Distribution Statement A: Approved for public release: distribution is unlimited
10 February 2025 - Version 1.0.
Code by David C. Doughty1 and Steven C. Hill1
[1] US Army DEVCOM Army Research Laboratory
This software allows for the batch fitting of functions to spectra. The focus here is on Raman spectroscopy, with data either consisting of individual files containing spectra or a single file containing multiple spectra. In principle it could be applied to any 1d spectral data.
The second goal of this code is to reproduce the results in Doughty and Hill 2026. We (Doughty and Hill) also believe that the code and data used to do science should be made easily available after publication of a paper. This way others can easily use it for their own research, and also potentially detect bugs or problems in the software.
To run the software, you need an installation of Python 3. It is recommended to use Anaconda because it is easier to manage required packages. Packages needed:
- matplotlib
- numpy
- pandas
- scipy (and their respective dependencies)
You will also need to install the LMFIT package.
All the python codes except fit_spc.py were run on a Windows system, and are used to generate figures for Doughty and Hill (2025).
The fit_spc.py code was run on a linux system using the runall.sh bash script to run through each configuration file.
Unzip the file or pull the repo from the git server. You will also need to pull the current rs_tools.py from our Github Repository
Sample input files are found in fit_configuration Data files are "selected*.txt".
The main code is fit_spc.py.
- data_files/ contains the data files for the paper
- fit_configuration/ contains the fit configuration files
- fit_results/ contains the output results from a previous run (in order to replicate the results of Doughty and Hill (2026). Note that running the fitting code will place the results in the current directory
- logs/ is an empty directory where the logs will be placed.
The code can be executed using the command
python fit_spc.py [configuration file]
from the linux command line. Detailed specific instructions on configuration are provided below
The configuration file has two main sections: the options, and the line shapes.
The 'options' lines start with "##" followed by a space, the option to be set, and then any option values.
Available options are described in the example options files here. Consult those files for more information. To generate with weights assuming shot noise, change use_weights to TRUE.
After these lines are several comment lines, and then the peak names, types, and initial conditions for each peak are added.
pk_name,pk_type,pk_center,pk_sigma,pk_amplitude,pk_par4,pk_center_min,pk_center_max......
g,BWF_spc,1600,35,0.25,-50,,,0.01,,0,,,,,,,
d1,Lorentzian,1330,87.5,0.25,,,,0.01,,0,,,,,,,
- The first column (pk_name) here describes the peak name, and that name will be appended in the output file.
- The second column (pk_type) describes the model function used. Options available include
Lorentzian,Gaussian,BreitWignerFano,BWF_spc, andVoight. - The third column (pk_center) describes the initial peak center. This should be in whatever the units of the input file are
- The fourth column describes the initial peak sigma (related to width). Consult lmfit guide for definition of sigma.

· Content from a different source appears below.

Values estimated by a neural network for known or invented materials (not calculations):

In0.0625Al0.9375P/GaP, strained to Al0.6875Ga0.3125P (110) / ML-HSE06 with spin–orbit coupling (remark: this method failed a lab check) / VBM of In0.0625Al0.9375P relative to GaP -0.52 eV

- The fifth column describes the initial peak amplitude. This value has slightly different behavior depending on what option is selected for the option "amplitude_mode". If "apprx" is selected it will approximate this value based on the initial sigma, and the smoothed value of the input file at peak_center. In this case, pk_amplitude does nothing. If "ratapprx" is selected, then the code will approximate the peak amplitude based on the initial sigma, and some fraction of the smoothed value of the input function at peak_center. That fraction is the value here. If "fixed" is used then whatever value is entered here is used as the initial peak height.
- The sixth column (pk_par4) is only used with four-parameter fits (BWF or Voight). This is the initial value of that parameter
- The next columns allow you to set bounds on the possible values an output function can take.The implementation is discussed here. Generally it is recommended to not set these if possible. However, generally it is recommended to limit the amplitude_min to zero.
- The final columns describe parameters used in a brute force fit (this brute-force scans over the possible function space)
The software runall.sh will loop through all configuration files over all input spectra if run on a compatible system. This may take a while. Note that this outputs the fit results to the main directory. The outputs from runall.sh have been stored in fit_results. These are provided for convenience of reviewers and will probably be removed at a later date. In some cases github clobbers the shebang line on this script.
To fix (from https://unix.stackexchange.com/questions/27054/bin-bash-no-such-file-or-directory):
:set ff=unix
:set nobomb
:wq
The codes starting with "Generate*" make the figures for the Doughty and Hill paper submitted.
The code now allows for multiple cores to be run. Modify the n_cores variable to set the number of cores used.